Jane is one of my very favourite authors and I couldn’t agree more with this remark. But I would go further. Even if adventures DO sometimes befall you at home, that’s no reason not to seek them abroad too!

This week for the Lens-Artists challenge guest host Dan asks us to ‘to capture moments that break the boundaries of your routine’. There could hardly be a better theme for me, with my love of travelling and desire to share my travel experiences here in my blog. But haven’t I covered this ground before? How can I best respond without repeating myself?

Well OK, I’ve used this quote before but it bears repeating:

Twenty years from now you will be more disappointed by the things you didn’t do than by the ones you did do. So, throw off the bowlines. Sail away from the safe harbour. Catch the trade winds in your sails. Explore. Dream. Discover.

Mark Twain

Stepping out of your comfort zone

Sometimes when we travel we find ourselves in places that are, if not familiar, at least not too far from the familiar. Countries where plans run smoothly, and you feel relaxed and safe. Such travels can be wonderful. I enjoy the sense of familiarity I feel on our regular visits to Paris. It’s almost like coming home even though it’s a foreign country. And a road trip in the US is a journey through the landscapes of our TV and film favourites.

But often the travels that linger longest in the mind, the ones that trigger the ‘Do you remember when …’ conversations, are the ones where we stepped out of our comfort zones.

I start however with a disclaimer. I don’t do ‘roughing it’ and thankfully we are able to afford not to have to. And as an obsessive planner, one who enjoys the planning almost as much as the adventure itself, I don’t just set off and see where the road takes me. Our trips are for the most part pre-planned and pre-booked. And outside Europe and the US we usually work with a tour company to make the arrangements for us (although rarely travel with groups).

So when I talk about stepping out of my comfort zone I’m not referring to risky adventures or even stepping into the complete unknown. But you don’t need to do that in order to experience new things and break the boundaries of your own normal life. Instead you can travel with an open mind and curious spirit, interested in the culture of the people you meet.

Shared lives

So I want to use this post to acknowledge all those people I’ve encountered around the world who lead very different lives from mine, and speak a different language.

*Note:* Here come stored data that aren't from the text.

Calculated properties

crystal  case  theory  remark  result
(2×1)-reconstructed Si$_{0.5}$Ge$_{0.5}$(100) surface with each dimer atom capped by a single hydrogen atom  reaction Si-H* + ZnEt2 → Si-ZnEt* + C2H6 (ligand exchange on a hydrogen-ended surface), 1.22 nm² cell  r²SCAN+rVV10  one random arrangement of the alloy  transition-state interatomic distance of the H–C bond made in the reaction 1.60 Å; transition-state interatomic distance of the Zn–Si bond made in the reaction 2.63 Å; R(Si-H) in the transition-state geometry, bond broken 1.91 Å; R(Zn-C) in the transition-state geometry, bond broken 2.15 Å; minimum possible magnitude of the imaginary frequency at the saddle point 1198 1/cm
single Ru adatom on bare CoSi2(111), ending in a Si-Co-Si trilayer  -  transition-state theory on rev-vdW-DF2 with r²SCAN+rVV10's prefactor  the same calculation in r2SCAN+rVV10 missed its lab check on barriers; functionals disagree on its spin  adatom hop rate per path along the easy diffusion direction at 25 °C 8.8e-27 s⁻¹; adatom hop rate per path along the easy diffusion direction at 100 °C 5.8e-19 s⁻¹; adatom hop rate per path along the easy diffusion direction at 250 °C 4.7e-10 s⁻¹; adatom hop rate per path along the easy diffusion direction at 400 °C 4.1e-05 s⁻¹
atomistic model 3 of SiO$_{2}$ on the basal planes of 4H-SiC  C atom (bonded to 1 F at 1.43 Å and 3 Si at 1.89 to 1.91 Å; bonded to the added F; 0.7 Å into the 4H-SiC from the interface at the C face (000-1) of 4H-SiC) at a C dangling bond (backed by three Si) with added F (charge 0; at the interface at the C face (000-1) of 4H-SiC) in a stack  HSE06 ΔSCF  atoms' shifts narrowly missed their lab check; one small model of the interface  defect-induced shift in the C 1s binding energy of the same atom 1.79 eV
five-coordinate site of GaF$_{3}$(01$\bar{1}$2)  top Ga atom (originally bonded to 5 F) carrying 1 CH3 (the surface has 1 F fewer), 2.01 nm² cell  r²SCAN+rVV10  a state may be metastable  Bader net atomic charge (NAC) of Ga 1.89 e; total Bader charge on the ligands -0.28 e; distance the Ga atom is displaced outwards 0.48 Å; shortest bond length between the Ga atom and the surface 1.95 Å; number of remaining Ga–surface bonds 5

DFT results

Q: What does r2SCAN give for LiAgCu [Imm2, no. 44] (same cell size and shape as AuAgCu)?
A: The electronic DOS in a window of about ±0.2 eV centered on the Fermi energy is 0.293 states/eV per atom, the free-carrier plasma energy averaged over all directions is 7.359 eV and the product of resistivity and electron mean free path, averaged over directions is 9.908 10⁻¹⁶ Ω m².

Task: estimate the HSE06 result for NbRh3 [Pm-3m] (-3% biaxial strain in the (111) plane).
Answer: V/N 13.6 Å³ per atom
In experiments on unstrained NbRh3 (Pm-3m), the volume is 14.34 Å³/atom (diffraction).

Q: What does WC give for chalcopyrite MgSiP2 [I-42d]?
A: The computed band gap is 1.22 eV.
As measured, it has a band gap of 2.03 eV (chalcopyrite, 298 K, pseudodirect, E perpendicular to c, photoconductivity).

Q: What does rMS-RPBEl give for Co₆ZnGaSn₄ [P6/mmm, no. 191]?
A: The magnetic moment per atom is 0.33 μ_B/atom.

Q: What does LDA give for TaAu5 [P-62m]?
A: The electronic DOS in a window of about ±0.2 eV centered on the Fermi energy is 0.386 states/eV per atom.

Q: What does PBEsol give for Nb₂Cu [Fmmm, no. 69]?
A: The electronic DOS in a window of about ±0.2 eV centered on the Fermi energy is 0.673 states/eV per atom and the average Fermi velocity is 4.837 10⁵ m/s.

Q: What does PBEsol give for Ru₄Zn₃NiP₄ [P4̄3m, no. 215]?
A: The V/N is 13.7 Å³ per atom.

Q: What does HISS+SOC give for RbAu₂PSe₄ [I222, no. 23]?
A: The computed band gap is 2.40 eV.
First-principles data

crystal & space group & functional & real part of the dielectric function at 633 nm & imaginary part of the relative permittivity at 633 nm \\
\hline
PrMgSn & I4/mmm & r2SCAN & 5.9 & 15 \\
Sc2ZrIr2 & P-3m1 & r2SCAN & 12 & 24 \\
La2Pt3AgSn4 & P-4m2 & r2SCAN & 1.4 & 16 \\
Sc3SnTe2 & C2/m & r2SCAN+rVV10 & 4.0 & 13 \\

Computed values

Q: What does HSE06 give for magnesium-doped wurtzite ZnO (50% of cation sites) with dopants only in alternate basal planes (Zn24Mg24O48 periodic cell, no epitaxial constraint, relaxed lattice) (remark: not checked against measurements)?
A: The open-circuit LA velocity along c, vL^D is 7.10 km s⁻¹.

Q: What does transition-state theory on HSE06-D3(BJ)//r2SCAN+rVV10 with a ωB97M-V cluster correction give for the etch step (*O)SiF3 + PF5(g) → *OPF4 + SiF4(g) (PF5 breaking the last Si-O back bond; once the site has reacted with 2 HF) on hydroxylated α-cristobalite SiO2(101) (4.9 OH/nm², single silanols) (computational cell spanning 1.63 nm² in the surface plane) (remark: r2SCAN+rVV10 missed its lab check on barriers)?
A: The log10 of the elementary-step rate per free surface site in s⁻¹ from the gas at p = 1 Torr and T = 25 °C is -27.6, the log10 of the elementary-step rate per free surface site in s⁻¹ from the gas at p = 1 Torr and T = 250 °C is -16.7, the log10 of the elementary-step rate per free surface site in s⁻¹ from the gas at p = 1 Torr and T = 600 °C is -10.7, the log10 of the forward rate constant (s⁻¹) at 25 °C, starting from the adsorbed reactant is -21.5, the log10 of the forward rate constant (s⁻¹) at 250 °C, starting from the adsorbed reactant is -8.6 and the log10 of the forward rate constant (s⁻¹) at 600 °C, starting from the adsorbed reactant is -1.7.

Hg2Br3I [Cm], at 0.5 GPa by DFT-LDA (remark: doubtful: it relaxed to a cell whose proportions differ from the given one's by over 8%; without LO-TO splitting) -> maximum zone-center phonon frequency (no LO-TO splitting) 148 cm^-1
Ge₂Si₃ [R3m] by HSE06 hybrid DFT -> theoretical minimum vertical band gap 1.728 eV
MoW₃ [Cmmm] by HSE06 hybrid DFT -> atomic volume 15.7 Å3/atom
SrYAuS3 [Cmcm] by HSEsol -> theoretical band gap 2.49 eV
TlLaHgBr6 [P312], at 1 GPa by HSEsol (remark: without LO-TO splitting) -> maximum zone-center phonon frequency (no LO-TO splitting) 169 cm^-1
V₂WTaS₈ [Pmm2], (010) biaxial strain, ε∥ = +2.4%, ε⊥ = 0 by rVV10 -> density of states within about 0.4 eV of the Fermi energy 0.471 states/eV per atom, spin polarization near the Fermi level -15.08 %, largest single-site spin moment (m_max) 1.131 Bohr magnetons, E_strain 14.97 meV/atom, average in-plane normal stress (+ tensile, − compressive) 5.087 GPa
TeAt [P1̄] by rVV10 -> atomic volume 49.1 Å3/atom
SnCaC₄N₄S₄ [C2], lattice parameters set to CaPbC₄N₄S₄ values by HSE06 hybrid DFT -> average nearest-neighbour interatomic distance 1.494 Å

Task: estimate the revPBE result for tetragonal LMP [P-42$_1$m] (remark: not the ground state).
Answer: net moment 0.71 μB/atom

When unstrained YTaO4 (phase not stated) is measured, the density is 7.5 g/cm³ (Nb-activated phosphor).
Task: estimate the r2SCAN result for tetragonal yttrium orthotantalate [I-4m2] (biaxially strained by +1.6% in the (001) plane).
Answer: lattice constant a 4.058 Å, lattice constant c 10.89 Å, density 6.184 g/cm³, mean distance to the nearest neighbour 2.022 Å, shortest distance from Y to its first shell of neighbours 2.168 Å and longest distance from Y to its first shell of neighbours 2.168 Å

Yet I’ve nevertheless been able to make some sort of connection with them, if only, briefly, a smile.

Let’s explore some of the ways we can connect with each other if we’re willing to break our own boundaries, leave our preconceptions at home and engage.

Music and dance
Group of people dancing, the women in bright traditional dress

Music and dancing bring people together arguably more than any other activity. In Pyongyang I joined locals dancing on the streets on North Korea’s National Holiday. Spot the tourist doing the same in this photo!

On the last night of our Galápagos cruise the friendly crew of the Angelito treated us to an impromptu ‘concert’. It prompted some of our group to join in and others to get up and dance. A lovely way to bond with people who had looked after us so well.

Three men on a boat playing musical instruments

Taking photos

The act of taking a photo is today an almost universal one, thanks to the advent of the mobile phone. In some countries, notably India, I’ve found that I am the chosen subject for photos! And while generally I’m not that keen on posing, and we rarely take shots of each other while travelling, in these circumstances it’s fun to embrace their culture and join in with the impromptu photo shoot!

Group of women, mostly in long robes, and one man

In Khiva, Uzbekistan, a group of local tourists were keen to pose with some of us on the fortifications of the Ark. Here they are with me and fellow tourist Sue.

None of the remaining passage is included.